People call me 'king,' just like Elvis and it all hangs on the reputation of King Haroon al-Rachid. The king of all the Arab lands as told in One Thousand and One Arabian Nights is my name sake and he was known for his spectacular court in Baghdad surrounded by women.
It may not be on a sparkling throne, but surrounded by women occasionally makes the joke complete. In rural Morocco, women often outnumber men who go off to work in the bigger cities.
The women work the fields, chopping and carrying huge loads of feedgrass or wheat tied to the backs. Underneath the huge moving mounds of grass, the women struggle, bent over, but still wearing their shinning and shimmering fabric dresses. To walk passed a group may invite giggles and jokes and questions of whether or not I have a wife or even if I have a wife in Morocco.

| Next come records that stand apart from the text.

Sc2O2Se (P-3m1); PBEsol; Debye temperature (elastic): 545.4 K
ordered Mg0.5Hg0.5Te (P3m1); SG4; Debye temperature (elastic): 145.2 K
CsRbNa2S2 (P4mm); WC; Debye temperature (elastic): 212.9 K
VP2 (C2/m); PBEsol; Debye temperature (elastic): 733.8 K
RbNiSe2 (I-4m2); HSE06; Debye temperature (elastic): 220.3 K
Ta3W (P4/mmm); PBEsol; Debye temperature (elastic): 266.3 K
Lu3GeSe2 (Immm); HSE06; Debye temperature (elastic): 281.6 K
Ba4SbCl5 (Immm); PBEsol; Debye temperature (elastic): 176.2 K
PtAu2In (I-4m2); PBEsol; Debye temperature (elastic): 168.8 K
BaMgPO4F (C2/c); PBEsol; Debye temperature (elastic): 363.1 K
H4SnNBr3 (R3); GAM; Debye temperature (elastic): 124.5 K
LuWO4 (Cmmm); r²SCAN; Debye temperature (elastic): 431.1 K
CsBa2O6At (R-3); HSE06; Debye temperature (elastic): 216.0 K
NbRuPt2 (P4/mmm); PBEsol; Debye temperature (elastic): 419.2 K
NbRuCo2 (P4/mmm); HSE12s; Debye temperature (elastic): 535.6 K
In3GaP3Sb (Cm); PBEsol; Debye temperature (elastic): 273.9 K
K2TlGaSe6 (Cm); PET-OMAD-S (machine-learned potential); Debye temperature (elastic): 147.4 K
Ra2YAsO6 (Fm-3m); PBEsol; Debye temperature (elastic): 439.9 K
CdGePAs (R3m); PBEsol; Debye temperature (elastic): 239.2 K
ordered Si0.5Sn0.5O2 (P21/c); PBEsol; Debye temperature (elastic): 726.2 K
MgZn5Se4Te2 (P31m); PBEsol; Debye temperature (elastic): 243.2 K
LiZnSn (F-43m); PBEsol; Debye temperature (elastic): 174.6 K
MgIn2Se2Te2 (C2); PBEsol; Debye temperature (elastic): 173.8 K
ordered InP0.6As0.4 (I-4m2); PBEsol; Debye temperature (elastic): 269.0 K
First-principles data

rhombohedral Sr4PbO6 (R-3c) by r²SCAN => energy above hull (E_hull) 36 meV atom⁻¹, atomisation energy per atom 4.95 eV/atom, density ρ 6.15 g/cm³, ΔEf with SOC -2.472 eV/atom
filled skutterudite LaFe4As12 by r²SCAN => band center ε_4s − EF of occupied As states -10.76 eV, As 4p orbital occupancy per atom 3.3, band center ε_4p − EF of occupied As states -3.32 eV
tetragonal SrPtAl (P4/nmm) by r²SCAN => magnitude of CQ(Al) 1.53 MHz, highest nuclear quadrupole resonance frequency of aluminum 0.458 MHz
monoclinic SrNiSi (P21/c) by r²SCAN => ωp 2.40 eV, √⟨v_F²⟩ 3.61 ×10⁵ m/s, ρλ 32.6 ×10⁻¹⁶ Ω m², lowest free-carrier plasma energy 1.75 eV, maximum plasma energy ħω_p 2.97 eV, product of resistivity and electron mean free path along the most favourable axis 22.7 ×10⁻¹⁶ Ω m²
SrPd4Ge12 (Im-3) by r²SCAN => real permittivity ε′ at 633 nm -1.4, dielectric loss factor ε″ at 633 nm wavelength 23
trigonal AlSiO3 (P-31m) by r²SCAN => elastic constant C11 387 GPa, elastic constant C12 99.8 GPa, elastic constant C13 76.2 GPa, elastic constant C33 260 GPa, elastic constant C44 63.6 GPa, elastic constant C15 -22.7 GPa
K4HgSb2 (R-3m) by r2SCAN + SOC => r2SCAN band gap with spin-orbit coupling 1.16 eV
trigonal WMo2Te2Se4 (P3m1) by r2SCAN+rVV10 shifted to the HSE06 gap => long-wavelength refractive index 3.66, electronic dielectric constant 13.4, optical constant n at 589 nm 4.29, long-wavelength Δn 0.807, refractive-index anisotropy at 589 nm 1.076, energy at which direct absorption first reaches 1 per micrometre 1.55 eV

Computed values

At the diffusion Monte Carlo on cohesion (with LDA's fixed nodes, against r²SCAN) level, SiTeS (space group C2/m) shows a correction by diffusion Monte Carlo to the cohesive energy of 0.06 eV per atom.

At the diffusion Monte Carlo on cohesion (with LDA's fixed nodes, against r²SCAN) level, ScAl₇N₈ (space group Cm) shows a correction by diffusion Monte Carlo to the cohesive energy of 0.03 eV per atom.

- V3NP (I4/mcm): DFT (PBEsol) (remark: without LO-TO splitting) highest phonon wavenumber at q = 0 (without LO–TO splitting) 705 cm-1
- platinum ditelluride (P21/c): optB88-vdW mean density of states in a window of roughly ±0.2 eV centred on EF 0.473 states/eV per atom
- GaInMn2La6S14 (P3), antiferromagnetic order between adjacent (0001) planes: DFT (PBEsol) cell volume per atom 22.2 Å³/atom
- ZnN (F-43m): hybrid DFT (HSE06) calculated energy band gap 0.00 eV
- lanthanum arsenide (Pm-3m): DFT (r2SCAN) cell volume per atom 26.2 Å³/atom; vs expt.: LaAs (Fm-3m): volume = 29.09 Å³/atom (diffraction)
- C3H12GaN (R3m), under an applied pressure of 8 GPa: rev-vdW-DF2 cell volume per atom 6.8 Å³/atom; vs expt.: C3H12GaN (R3m) at ambient pressure: volume = 9.78 Å³/atom (150 K, diffraction)
- MoTa2Si5C8 (R3m): PET-OMAD-S (machine-learned potential) (remark: without LO-TO splitting) highest phonon wavenumber at q = 0 (without LO–TO splitting) 834 cm-1
- Ce2GeCl2 (P-3m1), at 8 GPa: HSE06+D3(BJ) (remark: doubtful) calculated energy band gap 0.48 eV
- CuAl2-type NiTa2 (I4/mcm): rSCAN mean density of states in a window of roughly ±0.2 eV centred on EF 0.897 states/eV per atom
- ZrWSe4 (Cmm2): GFN1-xTB (tight binding) (remark: doubtful: it relaxed to a cell whose proportions differ from the given one's by over 8%) cell volume per atom 21.3 Å³/atom
- TcRb3O4 (I-42m), +2% axial strain in the [100] direction: DFT (PBEsol) calculated energy band gap 0.90 eV
- Ni3CaSi2 (P6/mmm): TPSS (remark: doubtful: it includes the strain energy of another functional's geometry) formation energy -0.58 eV/atom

We ran r2SCAN+rVV10 on a freestanding HfO2 membrane with (001) faces and 6 cation layers, derived from the polar oIII polymorph (Pca2_1) (biaxially strained by +3%, positive and negative faces capped with OH⁻ and H⁺ respectively, 1 of each per 28 Å² cell, polar axis [001]) (remark: not checked against measurements) and found that its CN_eff (cation layer 1 from the polarization's positive face) is 5.5, its CN_eff (cation layer 2 from the polarization's positive face) is 6.8, its CN_eff (cation layer 3 from the polarization's positive face) is 6.7, its CN_eff (cation layer 4 from the polarization's positive face) is 6.8, its CN_eff (cation layer 5 from the polarization's positive face) is 6.2 and its CN_eff (cation layer 6 from the polarization's positive face) is 5.6.
We ran r2SCAN+rVV10 on a vacuum-separated ZrO2 (110) slab containing 8 cation layers and constructed from the monoclinic structure (space group P21/c) (2 F in place of one O, substitution density 3 per 39 Å² on each surface) (remark: not checked against measurements) and found that its CN_eff (cation layer 1 from the surface, two-face average) is 5.5, its CN_eff (cation layer 2 from the surface, two-face average) is 7.4, its CN_eff (cation layer 3 from the surface, two-face average) is 6.7 and its CN_eff (cation layer 4 from the surface, two-face average) is 6.7.
We ran r2SCAN+rVV10 on a free-standing (-101) film of 7 cation layers cut from monoclinic (P21/c) Hf0.5Zr0.5O2 (Hf and Zr in alternate planes, bare) (remark: not checked against measurements) and found that its CN_eff (cation layer 1 from the surface, two-face average) is 4.8, its CN_eff (cation layer 2 from the surface, two-face average) is 6.8, its CN_eff (cation layer 3 from the surface, two-face average) is 7.0 and its CN_eff (cation layer 4 from the surface, two-face average) is 6.8.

There are also situations where the men have the numerical advantage. A rural community's clock is set to souk, the weekly flea market, which brings in vendors from around the area. The vendors make their way from souk to souk to set up their stalls on scheduled days. There, the men are in the great majority. They haggle for all sorts of household wares, tools, clothes (modern and traditional) and fruits and vegetables.
The scene is a hectic mix of business and pleasure conversations, shouts of vendors, kids buying candy, chickens being slaughtered and donkeys pushing their way through the crowd loaded up with supplies to last until the next week's souk.
Separate activities for men and women is a hallmark of life in Morocco. They often eat separately, when there are guests they might sleep separately and certainly the women are less frequently seen outside of their homes and fields.
Even if the king (me this time, not the actual King Mohammad VI who peers down from his official photograph affixed above so many rooms), wanted to change any of this, I have only so much power in this realm. The Berber dialects of Tashelheit and Tamazirt mix in unexpected ways in the Azilal section of the High Atlas and just making my decrees known is trouble enough.